Election results could help push for D Block
As many political analysts expected, Tuesday’s elections resulted in a significant swing in the balance of power on Capitol Hill, with Republicans earning a clear majority in the U.S. House of Representatives — a development that could be beneficial to public-safety organizations advocating that the D Block be reallocated for first-responder use instead of being auctioned to commercial operators, as current law dictates.
In the Senate, Sens. Jay Rockefeller (D-W.Va.), John McCain (R-Ariz.) and Joseph Lieberman (I-Conn.) all introduced D Block legislation in the last few months. Rockefeller likely will remain chairman of the Senate Commerce Committee.
In the House, about 80 members agreed to co-sponsor a bill that would reallocate the D Block to public safety, but Rep. Henry Waxman (D-Calif.) and Rep. Rick Boucher (D-Va.) — the chairman of the key committee and subcommittee that would consider the legislation — were outspoken in their desire to see the spectrum auctioned to spur greater competition in the wireless arena. However, after Tuesday, Waxman will be in the minority party and lose his chairmanship of the House Commerce Committee, while Boucher failed to be re-elected.
On paper, this should be an encouraging sign for D Block reallocation. Of course, nothing is ever simple in Washington, D.C. Public-safety organizations will need to work hard to educate about 90 new federal lawmakers about the D Block issue at a time when their attentions will be diverted to multiple other high-profile issues, not to mention establishing new staff offices.
A potential problem is that many of these Capitol Hill freshmen were elected on Tuesday after running campaigns that promised to halt deficit spending. With this in mind, getting them to support Congress providing $10 billion to $16 billion on a project — the amount the FCC has said is needed for 700 MHz broadband networks — could be a difficult sell.
Richard Mirgon, former president of the Association of Public-Safety Communications Officials, acknowledged the concern but said it is important that public-safety officials talk about D Block reallocation and associated funding from the perspective of national security, not as another spending bill.
“This is a national-security issue; this is not an earmark, nor is it a gift to public safety,” Mirgon said. “This is an investment in all of America’s future. Funding a nationwide, broadband network is not that different from funding the military or border security or any of the other issues that impact the security of the nation.

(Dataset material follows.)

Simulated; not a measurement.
{"formula": "Cs2Pt3US6", "space_group": "Fmmm", "property": "magnetic ordering temperature, exchange couplings and magnons", "method": {"name": "r²SCAN+rVV10 fit to collinear orders' energies, with a classical Monte Carlo", "program": "The DFT code and UppASD 6.0.2", "known_error": "Our tests had too few crystals with such spins to give its error."}, "notes": ["These values belong to the calculated collinear order, which may well not be the real one, and another order would have others.", "The couplings are from the energies of collinear orders, with the relaxed crystal held. 11 runs were made, in cells of up to 48 atoms. The k-meshes have 18 to 32 points.", "The Curie–Weiss temperature is much rougher than an ordering temperature, and can have the wrong sign where couplings compete.", "With the same couplings, quantum spins S would have mean-field and Curie–Weiss temperatures (S + 1)/S times as large as these classical ones.", "The remaining notes are on the crystal's structure and ground state.", "A partly filled 5f shell has several states in r²SCAN, and a calculation can end in one that is up to 0.1 eV per atom above the lowest, with another gap and another ranking of the magnetic orders.", "The ground state's moments on uranium are the spins alone, without the orbital moments that spin–orbit coupling brings. The real moments on uranium, and their order, may be quite different, or they may vanish.", "r²SCAN puts the filled 5f levels of uranium too high and the empty ones too low, so the real gap may be much wider than r²SCAN's.", "r²SCAN+rVV10 can choose the wrong magnetic order, or give one to a crystal that really has none."], "caution": "Some of these results are doubtful; see the notes after them.", "values": {"curie_temperature_K": null}, "structure": {"cell": {"a": 9.792, "b": 14.949, "c": 17.028}, "sites": [["Cs", "8f", 0.25, 0.25, 0.25], ["Cs", "8h", 0, 0.1965, 0], ["Pt", "8g", 0.3287, 0, 0], ["Pt", "16n", 0.1641, 0, 0.1604], ["U", "8i", 0, 0, 0.3327], ["S", "16m", 0, 0.1058, 0.1996], ["S", "32p", 0.1927, 0.1073, 0.4002]], "relaxed_in": "r²SCAN+rVV10", "starting_structure": "a measured one from the Crystallography Open Database"}, "ground_state": {"method": "r²SCAN+rVV10", "program": "dft", "energy_above_hull_meV_per_atom": 0, "magnetic_order": "ferromagnetic", "kind_of_order_is_decided_in_this_method": false}, "notes_on_the_results": {"notes": ["The fit is too poor for any of the figures below to be given as a value. Such a misfit comes from couplings of more than two spins, from orbitals that are filled differently in different orders, or from longer couplings than could be fitted.", "They are fitted to E = −Σ J e·e over pairs of unit vectors, so a positive J favours parallel spins. There are 4 couplings, out to 8.9 Å, which take in those of longer bonds. Of the couplings, 2 are too small to tell from none, and taken as none. The fit misses the energies by 0.10 meV per spin, where those energies span 1.3 meV per spin. The spins are U 2.0 μB, by the orders' net moments. Spin–orbit coupling is left out, and the functional describes the f moments of U badly, so what follows may be far from the truth.", "The chief couplings in meV, each with the first atom's number of such neighbours: U–U +0.53 (2 at 5.65 Å), +0.19 (1 at 5.70 Å).", "All of one atom's couplings add up to: U +1.25 meV.", "In the model this order is stable against every small turn, so no spiral, canting or other order lies lower.", "In a classical Monte Carlo (UppASD) it orders at 1.5 K, against 4.8 K in mean field. In one direction its order has next to no stiffness, since its layers or chains are hardly coupled or since couplings cancel, and a lone layer or chain of such spins never quite orders. So the Monte Carlo's figure is only an estimate: the temperature at which the order spreads across the finite sample that was simulated, or across one of its layers. Whether and where the real crystal orders would depend on its anisotropy and on quantum fluctuations, which are left out. The Curie–Weiss temperature is +4.8 K.", "Magnons, by UppASD's linear spin-wave theory without anisotropy: their band is 2.5 meV wide, and some spins twist almost freely, at least in one direction, so no stiffness is given for the long waves.", "The remaining notes are on the crystal's structure and ground state.", "The magnetic order is undecided, since the lowest states are too close to rank with confidence.", "The gap depends on the order: in r²SCAN+rVV10 and on the same k-points, another state, with opposed spins and no net moment, has a gap that is 0.18 eV wider."]}, "run_times": {"this_property": ["r²SCAN+rVV10 single point, 11 runs (spin-polarised): from 90 s (24 atoms, 32 k-points) to 4.4 min (48 atoms, 18 k-points) on 16 vCPUs (AMD EPYC), summing to 30 min.", "UppASD, classical Heisenberg Monte Carlo temperature scan with the model's ground state and spin waves (2 spins and 3 couplings per cell, supercells of some thousands of spins): 34 s on 16 vCPUs (AMD EPYC).", "Together these used 8.2 vCPU-hours."]}}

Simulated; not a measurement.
{"formula": "Mg4In3Bi4", "space_group": "Immm", "property": "relaxed structure and formation energy", "method": {"name": "r²SCAN+rVV10", "program": "our DFT code"}, "notes": ["The values with spin–orbit coupling rest on a further run, with no atom moved. All the others leave it out. In our tests on six compounds, our DFT code and VASP differed by 0.01 eV per atom on average in the coupling's effect on the formation energy.", "The hull is built from a list of measured and predicted phases of these elements, in the same method. Most of those were relaxed by a learned potential and then loosely by DFT, which in a few left the potential's cell as it was.", "Without spin–orbit coupling, which lowers free atoms of Tl, Pb, Bi and Po, the cohesive energy is too high.", "The states at the Fermi level are averaged over about 0.1 eV.", "A label such as In1 counts that element's sites, in the structure's order.", "The formation energy is relative to hcp Mg, fcc In and rhombohedral Bi.", "Our list of phases has no other structure of this formula, so none was compared."], "structure": {"cell": {"a": 4.641, "b": 7.64, "c": 17.32}, "sites": [["Mg", "8l", 0, 0.2558, 0.3263], ["In", "2a", 0, 0, 0], ["In", "4j", 0.5, 0, 0.403], ["Bi", "4h", 0, 0.2231, 0.5], ["Bi", "4i", 0, 0, 0.1969]], "relaxed_in": "r²SCAN+rVV10", "before_relaxation": {"source": "a calculated one from the Alexandria database", "space_group": "Immm", "cell": {"a": 4.893, "b": 7.765, "c": 16.945}, "sites": [["Mg", "8l", 0, 0.2784, 0.3261], ["In", "2a", 0, 0, 0], ["In", "4j", 0.5, 0, 0.3953], ["Bi", "4h", 0, 0.2145, 0.5], ["Bi", "4i", 0, 0, 0.2049]]}}, "values": {"formation_energy_eV_per_atom": -0.121, "energy_above_hull_meV_per_atom": 76, "cohesive_energy_eV_per_atom": 2.43, "band_gap_eV": 0.0, "states_at_fermi_level_per_eV_per_atom": 0.32, "unenhanced_sommerfeld_coefficient_mJ_per_K2_per_mol_of_atoms": 0.75, "density_g_per_cm3": 6.91, "volume_Å3_per_atom": 27.91, "magnetic_order": "none", "formation_energy_with_spin_orbit_eV_per_atom": -0.105, "band_gap_with_spin_orbit_eV": 0.0, "states_at_fermi_level_with_spin_orbit_per_eV_per_atom": 0.32, "dimensions_of_bonding": 3, "is_polar": false, "nearest_neighbours_Å": {"Mg–Bi": 2.97, "In–Bi": 3.14, "Mg–In": 3.31}, "neighbours": {"Mg": "4 Bi (1 at 2.97, 2 at 3.00 and 1 at 3.02 Å), 2 In at 3.31 Å and 2 Mg at 3.52 Å", "In1": "6 Bi (4 at 3.14 and 2 at 3.41 Å) [octahedron, angles 85 to 95°]", "In2": "4 Mg at 3.31 Å, 4 Bi at 3.33 Å and 1 In at 3.36 Å", "Bi1": "2 Mg at 3.02 Å, 6 In (2 at 3.14 and 4 at 3.33 Å) and 1 Bi at 3.41 Å", "Bi2": "6 Mg (2 at 2.97 and 4 at 3.00 Å) and 1 In at 3.41 Å"}, "lowest_mixture_of_other_formulas": [{"formula": "Mg3Bi2", "space_group": "P-3m1", "share_of_atoms": 0.606, "formation_energy_eV_per_atom": -0.31, "structure_is_from": "the Materials Project"}, {"formula": "InBi", "space_group": "F-43m", "share_of_atoms": 0.242, "formation_energy_eV_per_atom": -0.04, "structure_is_from": "the Materials Project"}, {"formula": "In", "share_of_atoms": 0.151}], "energy_above_that_mixture_meV_per_atom": 76}, "notes_on_the_results": {"notes": ["DFT reaches this structure both by itself and after a learned potential has taken the relaxation's first steps. No distortion of lower symmetry was looked for, except any that an order of spins or orbitals brings, so the crystal may be unstable against one.", "The InBi in the mixture lies 13 meV per atom below a measured form, which is in space group P4/nmm (COD 9008957).", "No moments survive from a start with parallel spins."], "on_the_method": {"known_error": "On compounds with a large volume per atom in our tests, it missed measured formation enthalpies by 0.06 eV per atom and volumes by 1.7% on average. Its competing phases and elements may have used any of our builds. Put on one zero, their energies agreed within 0.13 meV per atom in nine of ten, but about one magnetic run in fifty ended in another state."}}, "run_times": {"relaxation_and_ground_state": ["The learned potential PET-MAD, first guess at the structure, which DFT may not use (11 atoms): 15 s on 4 vCPUs (AMD EPYC).", "Our DFT code, r²SCAN+rVV10 single point, 3 runs (11 atoms): from 11 s (135 k-points, light settings) to 19 s (45 k-points, spin-polarised) on 4 vCPUs (AMD EPYC), summing to 48 s.", "Our DFT code, r²SCAN+rVV10 single point, 2 runs (11 atoms): 7 s (135 k-points, spin-polarised, light settings) and 10 s (384 k-points) on 16 vCPUs (AMD EPYC).", "Our DFT code, r²SCAN+rVV10 relaxation, 4 runs (11 atoms): from 7 s (48 k-points, 3 steps) to 19 s (135 k-points, 9 steps) on 16 vCPUs (AMD EPYC), summing to 53 s.", "Our DFT code, r²SCAN+rVV10 single point with band energies (11 atoms, 135 k-points, bands at 142 k-points): 13 s on 16 vCPUs (AMD EPYC).", "Our DFT code, r²SCAN+rVV10 single point with density of states (11 atoms, 80 k-points, 640-point k-mesh for the density of states): 12 s on 16 vCPUs (AMD EPYC).", "Our DFT code, r²SCAN+rVV10+SOC single point with density of states (11 atoms, 80 k-points, 640-point k-mesh for the density of states): 31 s on 16 vCPUs (AMD EPYC).", "Together these used 38 vCPU-minutes."]}}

“Not only do we have to shape it that way; that is the truth.”
Hopefully, it’s a message that will resonate on Capitol Hill in the near future. There is a need for urgency on the matter, because I doubt that any federal officials want Sept. 11, 2011 — the 10th anniversary of the worst terrorist attack in the U.S. — to arrive without a clear plan and funding for an interoperable broadband network for first responders in place.